- Page text -
But the database does offer the most complete profile we have of the state's industry.
The observations below are based on the West Virginia Geological and Economic Survey's Sept. 20 database of completed Marcellus wells, extracted from DEP's data, to which The State Journal added DEP's monthly production data for each producing well.
Most Production: Who & Where?
The first production from a well drilled horizontally into the Marcellus Shale in West Virginia began to flow in December 2007, according to the data. It was from a Chesapeake Appalachia well at Mason Dixon Farms in Marshall County.
The state's production has accelerated dramatically since then, up from 0.2 million thousand cubic feet, or mcf, in 2008 to 1.2 million mcf in 2009, 45 million mcf in 2010 and 142 million mcf in 2011.
Chesapeake is not only the first, but by far the biggest producer: Through 2011, it had the highest cumulative production in the state, at about 84 million mcf. Latecomer Antero Resources Appalachian Corp. — its first well began producing in August 2009 — came in second at 51 million mcf, and EQT Production, which started up in May 2008, was third at 33 million mcf.

- Task description -
From the text on West Virginia's Marcellus Shale production, list every year for which a statewide production figure is given, with that figure.

- Given records -
compound & symmetry & system & functional & result \\
\hline
LiAgTiF6 & P321 & - & ML-r²SCAN with spin–orbit coupling & spin-splitting energy ΔE (VB) 1.7 meV \\
tetragonal CaLa$_{2}$Sc & P4/mmm & - & ML-r2SCAN & N(E$_{F}$) with SOC 1.1 per eV per atom \\
hexagonal Bi$_{2}$Sc$_{6}$Tc & P$\bar{6}$2m & - & ML-r2SCAN & Im ε$_{inter}$ at ħω = 1.5 eV 22 \\
tetragonal Al$_{2}$NiO$_{4}$ & P4$_{1}$22 & - & ML-r²SCAN+U & minimum lattice thermal conductivity 2.5 W/(m·K) \\
cubic AlGaGe & F$\bar{4}$3m & - & ML-r2SCAN & K/G 4.5 \\
rhombohedral CoF$_{6}$Zr & R$\bar{3}$ & 300 K & ML-r²SCAN+U & anharmonic phonon line width in % of frequency (heat-capacity-weighted average) 4.9 \\
orthorhombic Al$_{2}$P$_{4}$Sr$_{3}$ & Pnnm & - & ML-r²SCAN+rVV10 shifted to the HSE06 gap & long-wavelength limit of the optical refractive index n$_{∞}$ 2.7 \\
tetragonal CeIrGe3 & #107 & - & ML-r2SCAN & elastic stiffness C66 53 GPa \\
triclinic GeS$_{6}$SiSn & P$\bar{1}$ & 300 K & ML-r²SCAN+rVV10 & lattice thermal conductivity including grain-boundary scattering (100 nm grains) 1.3 W/(m·K) \\
monoclinic CdI$_{4}$K$_{2}$ & P2$_{1}$/m & - & ML-r²SCAN+rVV10 shifted to the HSE06 gap & 589 nm absorption coefficient due to k-conserving transitions 0 per μm \\
trigonal AgAs$_{2}$CeLi & P3m1 & - & ML-r2SCAN & m$_{e}$* along c 20 m_0 \\
monoclinic CsFO$_{3}$U & P2$_{1}$/m & 300 K & ML-r2SCAN & four-phonon percentage of the total scattering rate of heat-carrying phonons 20 \\
trigonal Ag$_{2}$BiO$_{4}$Sc & P$\bar{3}$m1 & - & ML-r²SCAN with spin–orbit coupling & α (VB spin splitting) 0.000 eV Å \\
monoclinic Se$_{3}$Zr$_{2}$ & C2/m & - & ML-r2SCAN & dip reflectance 20 % \\
rhombohedral BiS$_{8}$Tl$_{4}$Y$_{3}$ & R$\bar{3}$m & - & ML-r²SCAN with spin–orbit coupling & α (VB spin splitting) 0.000 eV Å \\
tetragonal LuO$_{4}$Ta & I4$_{1}$/amd & - & ML-HSE06 & magnetic moment 0.00 μB/atom \\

- Response area -
2008: 0.2 million mcf
2009: 1.2 million mcf
2010: 45 million mcf
2011: 142 million mcf